Table of
contents
8.1.2010
The year I started blogging (blogware)
Although I haven't figured out the value of public personal blogs so far, I did recently have to admit that for Unix hackers and programmers, technical blogs do seem to fill a certain gap between forum discussions and HOWTOs/white papers.
So, I decided to join the movement and make a blog about hacks I wouldn't otherwise document, if merely for a future personal reference :-)
So, to start was to find an appropriate blogware, but I instantly got confused by the choices.
It didn't take me long to figure out that I wasn't really after anything fancy or bloated with features, but I did have an existing web site and would have preferred something with the exact same look.
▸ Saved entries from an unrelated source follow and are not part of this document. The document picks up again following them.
r2SCAN gives Ta8Ir in I4/mmm a shear modulus of 67.1 GPa, a modulus of elasticity of 183 GPa, a Poisson ratio of 0.36, a mass per unit volume of 17.3 g/cc, a bulk modulus (K) of 222 GPa and a universal elastic anisotropy index of 0.09.
r2SCAN predicts that Sc2RuInC in P4/mmm has a width of the hyperbolic region of 0.00 eV and a mean interband ε″ (800–2500 nm) of 17.
r2SCAN+rVV10 gives RbAuP in Cmce a mean atomic volume of 28 Å^3/atom.
r2SCAN predicts that Fe6CoGe in P4/mmm has a L* value of 79, a CIELAB red-green coordinate a* of 0.00, a CIELAB b* (+ yellow, − blue) of 3 and a CIE 1976 a,b chroma of 3.
r2SCAN predicts that Hf2VB2 in P4/mbm has a V-site μ_spin magnitude (incl. SOC) of 1.88 μB.
r2SCAN+U gives NaNiF4 in P21/c a Ni 3d orbital occupancy per atom of 7.8, an occupied Ni 3d band centre relative to the VBM of -3.04 eV, a F 2p orbital occupancy per atom of 5.6 and an occupied F 2p band centre relative to the VBM of -2.40 eV.
r2SCAN gives Sm2Fe17N3 in R-3m a plasma frequency ω_p of 1.93 eV, a root-mean-square Fermi velocity of 2.13 ×10⁵ m/s, a bulk resistivity × electron mean free path of 32.3 ×10⁻¹⁶ Ω m², a minimum plasma frequency of 1.80 eV, a maximum plasma frequency of 2.16 eV and a resistivity scaling figure of merit ρλ for the best axis of 27.9 ×10⁻¹⁶ Ω m².
r2SCAN gives Sr2MgRuO6 in R-3 a Ru 4d orbital occupancy per atom of 5.4, a ruthenium 4d band centre (filled states only, Fermi level at zero) of -5.06 eV, an O 2p orbital occupancy per atom of 5.1 and an oxygen 2p band centre (filled states only, Fermi level at zero) of -2.75 eV.
r2SCAN+rVV10 gives SiSeS in Cmmm an effective mass of holes in the c direction of 0.45 mₑ.
r2SCAN gives LuSnSbO6 in P312 a theoretical smallest direct gap of 3.67 eV and a theoretical band gap with SOC of 3.57 eV.
r2SCAN+U+rVV10 predicts that CuUI6 in C2 has a Cu–I nearest-neighbor distance of 2.62 angstrom and a U–I nearest-neighbor distance of 2.89 angstrom.
r2SCAN+rVV10 predicts that K3Sm2AcTe6 in C2/m has an effective mass of holes in the a direction of 0.48 mₑ, a hole effective mass along the b axis of 0.49 mₑ and an effective hole mass along the ab-plane normal of 2.2 mₑ.
r2SCAN+rVV10 gives Cs3Sc2PaSe6 in C2/m a formation energy from the elements of -1.8 eV atom⁻¹.
r2SCAN gives NbCoP in Pnma a K_0 of 247 GPa.
r2SCAN gives TbOsB2 in Pnma a L* value of 75, a CIELAB red-green coordinate a* of -3, a CIELAB b* (+ yellow, − blue) of 4 and a CIE 1976 a,b chroma of 5.
r2SCAN gives HfAu4 in Pnma a DOS at E_F with SOC of 0.29 per eV per atom.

Simulation summary

| formula | space group | case | experiment | method | result |
|---|---|---|---|---|---|
| MnCl2 | C2/m | - | - | PBE+D2 | largest spin moment on one atom 4.336 μB |
| MnZnAl4Te8 | C2 | - | - | PW91 | largest spin moment on one atom 4.529 μB |
| MnS | R-3m | - | MnS (α, Fm-3m): ordered moment = 5 μB (for Mn, 4.2 K) | r2SCAN+rVV10 | largest spin moment on one atom 4.265 μB |
| KZnVF6 | Imma | - | - | DFT-r2SCAN | largest spin moment on one atom 1.860 μB |
| CoCl2 | - | 2D form, uniaxial strain of +0.5% in the sheet plane, transverse to the shortest primitive vector | - | PBE+U | largest spin moment on one atom 2.680 μB; energy relative to the unstrained cell 0.036 meV/atom; uniaxial stress, positive in tension 0.178 N/m |
| MnZnS2 | Cm | biaxial ε_∥ = +2%, (010) plane | - | DFT-r2SCAN | largest spin moment on one atom 4.150 μB |
| LaMn6Ge4P2 | Cmcm | - | - | DFT-PBE | largest spin moment on one atom 2.160 μB |
| CrMn2AsO7 | Cm | - | - | PBE+U | largest spin moment on one atom 4.390 μB |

Simulation summary

Formula & Symmetry & System & Theory & Remark & Result \\
\hline
NaCa$_3$N & P6$_3$/mmc & pair: Ca Na & PET-MAD scaled to r2SCAN+rVV10, in a cluster expansion on structures that the potential relaxed and DFT didn't & or higher & disordering temperature by a learned potential's cluster expansion, scaled to DFT 4000 K; temperature of full disorder by a learned potential's cluster expansion, scaled to DFT 4000 K \\
Na$_4$AuHg & I422 & - & PBEsol & - & density 5.13 g/cm³; states at Fermi level 0.39 per eV per atom \\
DFT results

With DFT (PBEsol), we obtain for KH2PO3S [Cm] an enthalpy of formation of -1.6 eV/atom. Calculations on OsV2 [P-3m1] with RPA@r²SCAN (remark: doubtful: it includes the strain energy of another functional's geometry) yield an enthalpy of formation of -0.3 eV/atom.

Simulation summary

HSE run on β-Si3N4 (P63/m), Hf on Si's site finished: distance from the Hf atom to its nearest neighbour, N (charge -4) = 1.92 Å, displacement of the Hf atom from the lattice site (charge -4) = 0.60 Å
r²SCAN run on monoclinic Al₇BN₈ (Cm), Hf_B, alloy with an ordered atomic arrangement finished: distance from the Hf atom to its nearest neighbour, N (charge +1) = 2.03 Å, displacement of the Hf atom from the lattice site (charge +1) = 0.17 Å, distance from the Hf atom to its nearest neighbour, N (charge 0) = 2.07 Å, displacement of the Hf atom from the lattice site (charge 0) = 0.32 Å
DD-RSH-CAM run on wurtzite AlN (P63mc), Hf on Al's site finished: distance from the Hf atom to its nearest neighbour, N (charge +1) = 2.03 Å, displacement of the Hf atom from the lattice site (charge +1) = 0.07 Å, distance from the Hf atom to its nearest neighbour, N (charge 0) = 2.03 Å, displacement of the Hf atom from the lattice site (charge 0) = 0.16 Å, distance from the Hf atom to its nearest neighbour, N (charge -1) = 2.11 Å, displacement of the Hf atom from the lattice site (charge -1) = 0.37 Å
HSE run on monoclinic GaAl₇N₈ (Cm), Hf_Al, alloy with ordered site occupancy, 4b crystallographic site with 4 adjacent nitrogen atoms, 1.89 Å away on average finished: distance from the Hf atom to its nearest neighbour, N (charge +1) = 2.02 Å, displacement of the Hf atom from the lattice site (charge +1) = 0.06 Å, distance from the Hf atom to its nearest neighbour, N (charge 0) = 2.03 Å, displacement of the Hf atom from the lattice site (charge 0) = 0.16 Å, distance from the Hf atom to its nearest neighbour, N (charge -2) = 2.01 Å, displacement of the Hf atom from the lattice site (charge -2) = 0.40 Å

First-principles data

When Mn₂Rh₃Ge (No. 194) is calculated with PET-OMat-S (machine-learned potential) (remark: not the ground state), the bulk modulus is 154 GPa.
We ran EAM (force field) on CuPtAl₁₂ (No. 148) and found that its bulk modulus is 75 GPa.
When ZrCo₇ (No. 225) (on the lattice of ZrIr7) is calculated with PET-OMat-S (machine-learned potential), the bulk modulus is 30 GPa.
When NbMn₂Ga (No. 225) is calculated with r²SCAN, the bulk modulus is 113 GPa.
We ran rVV10 on Sn4H6Cl10Si4 (P-1) and found that its bulk modulus is 8 GPa.
When YAgCuSn (No. 216) is calculated with MACE-MPA-0 (machine-learned potential), the bulk modulus is 79 GPa.
When TiTaIrRu5 (Pmm2) is calculated with PET-OMat-S (machine-learned potential), the bulk modulus is 250 GPa.
We ran SevenNet-l3i5 (machine-learned potential) on Sc₅RhAu₄ (No. 123) and found that its bulk modulus is 112 GPa.
When MgTiNi4 (F-43m) is calculated with GGA-PBEsol, the bulk modulus is 174 GPa.
When Ti3Te (Pm-3n) is calculated with GGA-PBEsol, the bulk modulus is 129 GPa.
When Ag2CaCl4 (C2/m) (on the lattice of Ag2CaBr4) is calculated with r²SCAN, the bulk modulus is 9 GPa.
We ran r2SCAN+D3(BJ) on P₂S₂Se (No. 166) and found that its bulk modulus is 46 GPa.
We ran rev-vdW-DF2 on GaBr₂ (No. 12) and found that its bulk modulus is 13 GPa.
When CdSb₂ (No. 164) is calculated with PET-MAD-S 1.6 (machine-learned potential), the bulk modulus is 42 GPa.
We ran HSE06 on SrCaMgH₆ (No. 156) and found that its bulk modulus is 49 GPa.
When Ru₄Ni₅ (No. 139) is calculated with r²SCAN, the bulk modulus is 266 GPa.
When CaPbHgO₂Cl₂ (No. 8) is calculated with MACE-MPA-0 (machine-learned potential), the bulk modulus is 39 GPa.
When Nb₂MoGe₂ (No. 127) is calculated with r²SCAN, the bulk modulus is 197 GPa.
We ran MACE-MPA-0 (machine-learned potential) on NbPd (No. 10) and found that its bulk modulus is 181 GPa.
When ordered CaAl₁.₅Ga₀.₅Te₄ (No. 5) is calculated with PET-OMAD-S (machine-learned potential) (remark: doubtful: it relaxed to a cell whose proportions differ from the given one's by over 8%), the bulk modulus is 21 GPa.
We ran HSE06 on NaNi₂In₂ (No. 12) (on the lattice of SrNi2In2) and found that its bulk modulus is 35 GPa.
When TiGeO₄ (No. 82) is calculated with HSE06, the bulk modulus is 13 GPa.
When Nb₂V₂B₃ (No. 12) is calculated with GGA-PBEsol, the bulk modulus is 196 GPa.
When NS₂ (No. 2) (at 4.5 GPa) is calculated with HSE06+D3, the bulk modulus is 51 GPa.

We ran HSE06 on a (100)-oriented slab of LaTaGe (ca. 8 Å thick, in the ordered crystal's own setting, outermost La sites occupied by Ce) and found that its net spin moment is 0.23 μB per atom. When Sn$_2$MnTe$_4$ (110) (No. 12) (film 11.7 angstroms in thickness) is calculated with PBEsol, the net spin moment is 0.50 μB per atom.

Also, I'm more comfortable creating the HTML content myself, as I can use the tools I'm already familiar with (e.g. for creating syntax highlighted code print-outs).
So I decided to write a few scripts myself to serve as the blogware, and make my first blog entry about them. :-)
I hardly think these scripts are of much interest to anyone, to be perfectly honest.
But if it so happens that you're exactly in the same situation as I were, and would like to save a day of quality time with your favourite scripting language, here you go.
Blog software
The idea is to have an existing HTML template tagged with anchor keywords, which the scripts then replace with blog content.
For commenting, a form is created for each blog entry from a template.
The form calls a cgi script, which sanitizes the input, adds the comment to the appropriate comment file, and calls a script to re-create the static HTMLs.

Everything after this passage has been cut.